The Reserve Bank of India (RBI), India’s central bank, has admitted that it did not undertake a thorough enough research of cryptocurrencies before issuing its ban earlier this year, writes Bitcoin.com.
This was the bank’s response to a Right to Information query filed by an Indian blockchain lawyer, which has since been distributed to news outlets.
All financial institutions were instructed to cease cryptocurrency business across the sub-continent on 5 April and were given three months to comply. The move, like others in various countries attempting to legislate cryptocurrency, was designed to prevent money laundering and to protect consumers. RBI gave banks and financial institutions notice that it would put a working party into place to look at the feasibility of issuing a state-backed cryptocurrency.

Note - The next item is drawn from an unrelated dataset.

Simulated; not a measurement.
{"property": "binding energies and charge levels of a defect pair", "host": "zinc-blende ZnTe", "formula": "ZnTe", "space_group": "F-43m", "defect": "Al on a site of Zn next to an interstitial H", "symbol": "Al_Zn–H_i", "method": "The defects' values and the gaps are calculated by DFT, and not measured. The main ones are the hybrid HSE06's, with r²SCAN's beside them where those were obtained. The program is the DFT code, a plane-wave PAW code, at 420 eV, with one mean-value k-point in each supercell. In every functional the cell is held at r²SCAN's lattice, and the host's sites and the distances between them are r²SCAN's. At each charge r²SCAN relaxed many starts in the small cell (sites, bonds made or broken, spins and random moves), and the best of those in the main cell. HSE06 then relaxed the best few at the charges that might be stable, with further starts where a carrier might settle on one atom. Charged cells have Kumagai and Oba's correction (Phys. Rev. B 89, 195205), by our own code, with the static permittivity. Band edges are the perfect crystal's in the same functional, a hybrid's from a coarse mesh plus r²SCAN's change to a fine one, and they aren't shifted to the measured gap. As a check of the size, r²SCAN's lowest structures were relaxed again in the large cell. There is no spin–orbit coupling, dispersion term or vibrational energy. Each run's spin is collinear and fixed. Open shells with no net spin were tried only on dangling bonds in a covalent crystal, or where some moments had turned over by themselves. Holes on separate anions were mostly tried only with parallel spins, so their net spin is undecided.", "known_error": "Against 60 measured levels of pairs, most of them in Si and none a deep one in an oxide, this method's HSE06 missed by 0.09 eV on average and by at most 0.42, so close levels or spins may be in the wrong order, and 14 of the 60 came out metastable or at or beyond a band's edge. Against 18 measured binding energies HSE06 missed by 0.21 eV on average and by at most 0.74, nearly always binding too strongly. Other functionals' values weren't checked against measurements. Levels in wide-gap oxides and nitrides are probably less sure, since they move with the share of exact exchange. The large cell moved about 95% of r²SCAN's levels and bindings by 0.09 eV or less, though it tends to move a layered host's further. Searching 61 defects again, with three times the random moves, found a lower state in HSE06 for 5 of them, by 0.2 to 0.5 eV, and at 7 of 183 stable charges.", "definitions": "The two parts are nearest neighbours of their kinds of site, and an interstitial lies beside its partner or on an atom beside it. A binding energy is the separate parts' energy less the pair's, so it's positive where they attract. At a fixed charge the parts share it in the cheapest way that their counted states allow, which may leave a hole (h⁺) or an electron (e⁻) to the crystal. At a given Fermi level each has its own stable charge, and electrons come and go at that level. A neutral defect is the lowest of its neutral state and its charged ones with their carriers given to the crystal, at the band's edge or self-trapped. Each charge has the lowest sites, shape and spin that were found for it, so a level may join states on unlike sites. Levels are thermodynamic. Stable charges, structures and unlabelled values are HSE06's. A level at or just beyond an edge is of a localised state, and may lie inside the real gap, above all where HSE06's is too narrow. Another functional's values are for the same charges, from its own valence band, and may lie outside its own gap. They're left out where no such state was obtained in it, or its lowest isn't counted. A state isn't counted if a carrier has over 30% of its weight spread on the far half of the atoms, so shallow, hydrogen-like levels are missing, and such a donor or acceptor shows as charged across the gap. Nor is one in which the host breaks down at an extreme charge, by joining its anions with more holes than the parts bring or by further atoms leaving their sites, though most that have a milder charge's shape do count, as do most pairs with v_O at +2. Such states weren't searched in full. A state's energy is its cell's less the perfect cell's, with its electrons exchanged at the valence band's top and no reservoir for its atoms. Its nearest atoms are in Å from its middle. An atom's moment is the spin in its share of the cell, which can be a neighbour's dangling bond's. A small v is a vacancy.", "notes_with_values_in_HSE06_unless_they_name_another_method": [], "band_gap_eV": {"HSE06": 2.24, "r2SCAN": 1.79}, "binding_energies": {"at_fixed_charge": [{"reaction": "Al_Zn(+1) + H_i(+1) → Al_Zn–H_i(+2)", "binding_eV": {"HSE06": -0.42, "r2SCAN": -0.42, "r2SCAN_in_the_large_cell": -0.42}}, {"reaction": "Al_Zn(+1) + H_i(-1) → Al_Zn–H_i(0)", "binding_eV": {"HSE06": 0.99, "r2SCAN": 0.92, "r2SCAN_in_the_large_cell": 0.92}}], "by_fermi_level_in_HSE06": [{"fermi_level": "the valence band's top", "reaction": "Al_Zn(+1) + H_i(+1) → Al_Zn–H_i(+2)", "binding_eV": {"HSE06": -0.42}}, {"fermi_level": "mid-gap", "reaction": "Al_Zn(+1) + H_i(+1) + 2 e⁻ → Al_Zn–H_i(0)", "binding_eV": {"HSE06": 0.94}}, {"fermi_level": "the conduction band's bottom", "reaction": "Al_Zn(+1) + H_i(-1) → Al_Zn–H_i(0)", "binding_eV": {"HSE06": 0.99}}], "between_neutral_defects_in_HSE06": {"binding_eV": {"HSE06": 2.54}, "with_their_carriers_in_the_crystal": ["Al_Zn(+1)"]}}, "stable_charges_in_HSE06": [2, 0], "charge_transition_levels": [{"transition": "(+2/0)", "above_valence_band_eV": {"HSE06": 0.44, "r2SCAN": 0.15, "r2SCAN_in_the_large_cell": 0.16}, "below_conduction_band_in_HSE06_eV": 1.8}], "levels_of_metastable_charges_between": [{"transition": "(+2/+1)", "above_valence_band_eV": {"HSE06": 0.91, "r2SCAN": 0.57}, "below_conduction_band_in_HSE06_eV": 1.33}], "parts_alone": {"Al_Zn": {"stable_charges_in_HSE06": [1], "charge_transition_levels": [], "levels_at_or_just_beyond_an_edge_in_HSE06": [{"transition": "(+1/-1)", "above_valence_band_eV": {"HSE06": 2.27, "r2SCAN": 1.94, "r2SCAN_in_the_large_cell": 1.94}, "below_conduction_band_in_HSE06_eV": -0.03}]}, "H_i": {"stable_charges_in_HSE06": [1, -1], "charge_transition_levels": [{"transition": "(+1/-1)", "above_valence_band_eV": {"HSE06": 1.14, "r2SCAN": 0.82, "r2SCAN_in_the_large_cell": 0.82}, "below_conduction_band_in_HSE06_eV": 1.1}], "levels_of_metastable_charges_between": [{"transition": "(+1/0)", "above_valence_band_eV": {"HSE06": 1.6, "r2SCAN": 1.22, "r2SCAN_in_the_large_cell": 1.22}, "below_conduction_band_in_HSE06_eV": 0.64}, {"transition": "(0/-1)", "above_valence_band_eV": {"HSE06": 0.68, "r2SCAN": 0.42, "r2SCAN_in_the_large_cell": 0.42}, "below_conduction_band_in_HSE06_eV": 1.55}]}}, "states": [{"method": "HSE06", "charge": 2, "stable_for_fermi_levels_eV": [0.0, 0.44], "net_spin_μB": 0, "structure": "One Al lies on a 4-fold site of Zn, with 4 Te at 2.60 to 2.69 Å and 1 H at 3.27 Å. One H lies between the sites, with 1 Te at 1.67 Å. Those two atoms are 3.27 Å apart. Of the host's other atoms, these have drawn apart: Zn–Te from 2.65 to 3.78 Å.", "energy_eV": {"HSE06": 2765.415}, "of_which_Kumagai_Oba_correction_eV": 0.414, "nearest_atoms": ["Al -0.32 -1.15 -1.12", "H 0.32 1.15 1.12", "Te 1.48 0.27 0.29", "Zn -0.66 2.47 2.50", "Te 1.28 -2.60 -2.57", "Te -1.79 0.50 -2.52", "Te -1.79 -2.55 0.53", "Te -1.83 3.62 0.52", "Te -1.83 0.49 3.65", "Zn 2.93 2.17 -1.15", "Zn 2.92 -1.18 2.21", "Te 1.31 3.62 3.66"], "next_state_found": {"method": "HSE06", "higher_by_eV": {"HSE06": 0.45}, "net_spin_μB": 0, "structure": "One Al lies 0.62 Å from a 4-fold site of Zn, with 1 H at 1.98 Å and 3 Te at 2.57 Å. One H lies between the sites, with 1 Te at 1.70 Å and 1 Al at 1.98 Å. Those two atoms are 1.98 Å apart."}}, {"method": "HSE06", "charge": 1, "stable_for_fermi_levels_eV": null, "net_spin_μB": 1, "structure": "One Al lies 0.37 Å from a 4-fold site of Zn, with 1 H at 1.63 Å and 3 Te at 2.61 Å. One H lies between the sites, with 1 Al at 1.63 Å and 1 Te at 2.05 Å. Those two atoms are 1.63 Å apart. Its largest moments, in μB, are 0.50 on Te and 0.19 on H.", "energy_eV": {"HSE06": 2766.323}, "of_which_Kumagai_Oba_correction_eV": 0.102}, {"method": "HSE06", "charge": 0, "stable_for_fermi_levels_eV": [0.44, 2.24], "net_spin_μB": 0, "structure": "One Al lies 0.88 Å from a 4-fold site of Zn, with 1 H at 1.61 Å and 4 Te at 2.64 to 3.24 Å. One H lies between the sites, with 1 Al at 1.61 Å, 3 Zn at 2.70 Å and 6 Te at 3.10 to 3.15 Å. Those two atoms are 1.61 Å apart.", "energy_eV": {"HSE06": 2766.287}, "of_which_Kumagai_Oba_correction_eV": 0, "nearest_atoms": ["Al -0.46 0.46 -0.46", "H 0.46 -0.46 0.46", "Te -2.63 -0.60 0.60", "Te 0.60 2.63 0.60", "Te 0.60 -0.60 -2.63", "Zn 2.08 -2.08 -0.98", "Zn -0.98 -2.08 2.08", "Zn 2.08 0.98 2.08", "Te 3.61 -0.55 0.55", "Te 0.55 -3.62 0.55", "Te 0.55 -0.55 3.62", "Te -2.34 2.34 -2.33"]}], "search": {"charges_tried": [-2, -1, 0, 1, 2, 3, 4], "r2SCAN_relaxations_in_the_small_cell": 352, "r2SCAN_relaxations_in_the_main_cell": 36, "HSE06_relaxations": 8}, "host_crystal": {"lattice": "relaxed in r²SCAN", "primitive_cell_Å": ["3.0569 -3.0569 0.0000", "-3.0569 0.0000 -3.0569", "3.0569 3.0569 0.0000"], "atoms_Å": ["Zn 0.0000 0.0000 0.0000", "Te 1.5284 -1.5284 -1.5284"], "static_permittivity_in_r2SCAN_xx_yy_zz": [10.5, 10.5, 10.5], "supercells": {"small": {"atoms": 64, "nearest_image_Å": 12.2}, "main": {"atoms": 216, "nearest_image_Å": 18.3, "matrix": [[-3, -6, -3], [-3, 0, 3], [-3, 0, -3]], "k_point": [0.23, -0.23, -0.25]}, "large": {"atoms": 384, "nearest_image_Å": 24.5}}}, "run_times": ["search of many r²SCAN relaxations, four at a time, in the small cell, 11 runs (64 to 65 atoms): 1,551 to 3,458 s each on 16 vCPUs (AMD EPYC).", "r²SCAN relaxation, in the main cell, 37 runs: 6 to 24 s each on one H100.", "HSE06 band edges, in the primitive cell (2 atoms): 12 s on 32 vCPUs (AMD EPYC).", "r²SCAN band edges, in the primitive cell, 2 runs (2 atoms): 6 to 27 s each on 32 vCPUs (AMD EPYC).", "HSE06 relaxation, in the main cell, 9 runs: 19 to 85 s each on one H100.", "r²SCAN relaxation, in the large cell, 3 runs: 12 to 22 s each on one H100."]}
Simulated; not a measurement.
{"formula": "TiCr5Ga2", "space_group": "P-4m2", "property": "relaxed structure and formation energy", "method": {"name": "r²SCAN", "program": "dft", "known_error": "On magnetic metals in our tests, it missed measured formation enthalpies by 0.08 eV per atom and volumes by 2% on average. Its competing phases and elements may have used any of our builds. Put on one zero, their energies agreed within 0.13 meV per atom in nine of ten, but about one magnetic run in fifty ended in another state."}, "notes": ["A learned potential took the relaxation's first steps, and DFT finished it. No distortion of lower symmetry was looked for, except any that an order of spins or orbitals brings, so the crystal may be unstable against one.", "The hull is built from a list of measured and predicted phases of these elements, in the same method. Most of those were relaxed by a learned potential and then loosely by DFT, which in a few left the potential's cell as it was.", "In our tests the cohesive energies of 22 transition metals missed by 0.4 eV per atom on average, and a compound carries its elements' errors in proportion.", "The states at the Fermi level are averaged over about 0.1 eV.", "A label such as Cr1 counts that element's sites, in the structure's order.", "Our list of phases has no other structure of this formula, so none was compared.", "r²SCAN puts the magnetic metals Cr, Fe and Co too low in energy beside many of their compounds, so one that has been made can seem unstable, most of all where that element is among its competing phases. In our tests, the formation energies of CoSb, Co₂P, Zr₂Co, HfCo₂, FeGe, FeSi and Cr₃Si lay about 0.1 to 0.2 eV per atom above measured ones, but those of Pt's alloys with Cr or Fe (CrPt₃, FePt, FePt₃ and Fe₃Pt) lay about as far below.", "r²SCAN can give a metal moments that are too large, or that the real one lacks, and can choose the wrong order.", "r²SCAN's large moments on Cr made several metals' volumes over 5% too large in our tests."], "caution": "Some of these results are doubtful; see the notes after them.", "structure": {"cell": {"a": 4.893, "c": 4.815}, "sites": [["Ti", "1a", 0, 0, 0], ["Cr", "1d", 0, 0, 0.5], ["Cr", "4k", 0.2503, 0.5, 0.2484], ["Ga", "2g", 0, 0.5, 0.7438]], "relaxed_in": "r²SCAN", "before_relaxation": {"source": "a calculated one from the Open Quantum Materials Database", "space_group": "P-4m2", "cell": {"a": 4.662, "c": 4.627}, "sites": [["Ti", "1a", 0, 0, 0], ["Cr", "1d", 0, 0, 0.5], ["Cr", "4k", 0.2508, 0.5, 0.252], ["Ga", "2g", 0, 0.5, 0.7452]]}}, "values": {"formation_energy_eV_per_atom": -0.056, "energy_above_hull_meV_per_atom": 125, "cohesive_energy_eV_per_atom": 3.53, "band_gap_eV": 0.0, "states_at_fermi_level_per_eV_per_atom": 0.43, "unenhanced_sommerfeld_coefficient_mJ_per_K2_per_mol_of_atoms": 1.01, "density_g_per_cm3": 6.44, "volume_Å3_per_atom": 14.41, "magnetic_order": "ferrimagnetic", "kind_of_order_is_decided_in_this_method": false, "net_moment_μB_per_formula_unit": 1.2, "dimensions_of_bonding": 3, "is_polar": false, "nearest_neighbours_Å": {"Ti–Cr": 2.41, "Cr–Cr": 2.44, "Cr–Ga": 2.68}, "neighbours": {"Ti": "10 Cr (2 at 2.41 and 8 at 2.99 Å, the nearest two 180° apart) and 4 Ga at 2.74 Å", "Cr1": "2 Ti at 2.41 Å (180° apart), 4 Ga at 2.71 Å and 8 Cr at 2.99 Å", "Cr2": "8 Cr (2 at 2.44 to 2.45 and 6 at 2.95 to 2.99 Å), 4 Ga (1 at 2.68, 1 at 2.72 and 2 at 2.73 Å) and 2 Ti at 2.99 Å", "Ga": "10 Cr at 2.68 to 2.73 Å and 2 Ti at 2.74 Å [icosahedron]"}, "lowest_mixture_of_other_formulas": [{"formula": "Cr", "share_of_atoms": 0.625}, {"formula": "TiGa2", "space_group": "I4_1/amd", "share_of_atoms": 0.375, "formation_energy_eV_per_atom": -0.483, "structure_is_from": "the Materials Project"}], "energy_above_that_mixture_meV_per_atom": 125}, "notes_on_the_results": {"notes": ["The formation energy is relative to ω-Ti (lower in r²SCAN than its usual form), antiferromagnetic bcc Cr and α-Ga.", "The magnetic order is undecided, since most of the net moment is that of Cr spins, alone or in chains or layers, on which the other spins' couplings largely cancel, and no order was obtained that differs only in that these alternate.", "In its magnetic order, a distortion strains the crystal by up to 0.5% and shifts atoms by up to 0.08 Å, which is averaged out in the structure that is given."]}, "run_times": {"relaxation_and_ground_state": ["The learned potential PET-OMat, first guess at the structure, which DFT may not use (8 atoms): 15 s on 4 vCPUs (AMD EPYC).", "r²SCAN single point, 23 runs: from 11 s (8 atoms, 320 k-points, light settings) to 49 s (8 atoms, 864 k-points, spin-polarised) on 4 vCPUs (AMD EPYC), summing to 12 min.", "r²SCAN single point, 6 runs (spin-polarised): from 12 s to 28 s (both of those: 16 atoms, 144 k-points, light settings) on 16 vCPUs (AMD EPYC), summing to 2.0 min.", "r²SCAN relaxation, 5 runs (spin-polarised): from 9 s (8 atoms, 360 k-points, 6 steps) to 55 s (8 atoms, 360 k-points, 11 steps) on 16 vCPUs (AMD EPYC), summing to 2.7 min.", "r²SCAN single point, 7 runs (spin-polarised): from 51 s (8 atoms, 250 k-points, light settings) to 2.9 min (16 atoms, 196 k-points, light settings) on 4 vCPUs (AMD EPYC), summing to 11 min.", "r²SCAN single point, 4 runs (16 atoms, spin-polarised, light settings): from 1.8 min (196 k-points) to 3.3 min (192 k-points) on 16 vCPUs (AMD EPYC), summing to 11 min.", "r²SCAN single point with band energies (8 atoms, 700 k-points, bands at 497 k-points, spin-polarised): 62 s on 16 vCPUs (Intel Xeon).", "Together these used 6.0 vCPU-hours."]}}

It appears that RBI did not study the nature, principles, and usage of cryptocurrencies before issuing the ban, and no committee was formed for this purpose prior to the ban. The ban has since been challenged in the Supreme Court, seeing some investors moving their business overseas.
The Supreme Court challenge was put in place partly due to a petition supporting blockchain that gained 17,000 signatures, largely driven by younger users employed in the industry, citing youth unemployment as a major concern.
The initial two writ petitions filed in public interest with the Supreme Court are still pending but will decide the legal status of cryptocurrencies in India. They are representative of the enormous public outcry against RBI’s dictum, as the population of India is both highly aware and active in the cryptocurrency market.
According to Kunal Barchha, co-founder and director of the company behind the upcoming crypto exchange Coinrecoil, the author of the query is Varun Sethi, an Indian blockchain lawyer.
Sethi’s questions to the RBI focused on why a body or panel of inquiry hadn’t been formed to investigate and research any extant cryptocurrency risks prior to the bank’s ban, and no foreign sources had been contacted to gain further information about the technology.
The bank’s response was that it “was a member of the Inter-Disciplinary Committee constituted by the Finance Ministry and the Indian government in March 2017, to examine the status of virtual currencies and suggest regulations”.
Although central banks do have authority to ban or restrict commercial banks from a certain industry when it is declared as completely illegal, this was not the case regarding the decision, said Barchha.
“In the case of Bitcoin or cryptocurrencies, that process is completely missing, as the government of India has not yet declared cryptocurrencies illegal and so we have challenged the RBI’s circular,” he explained.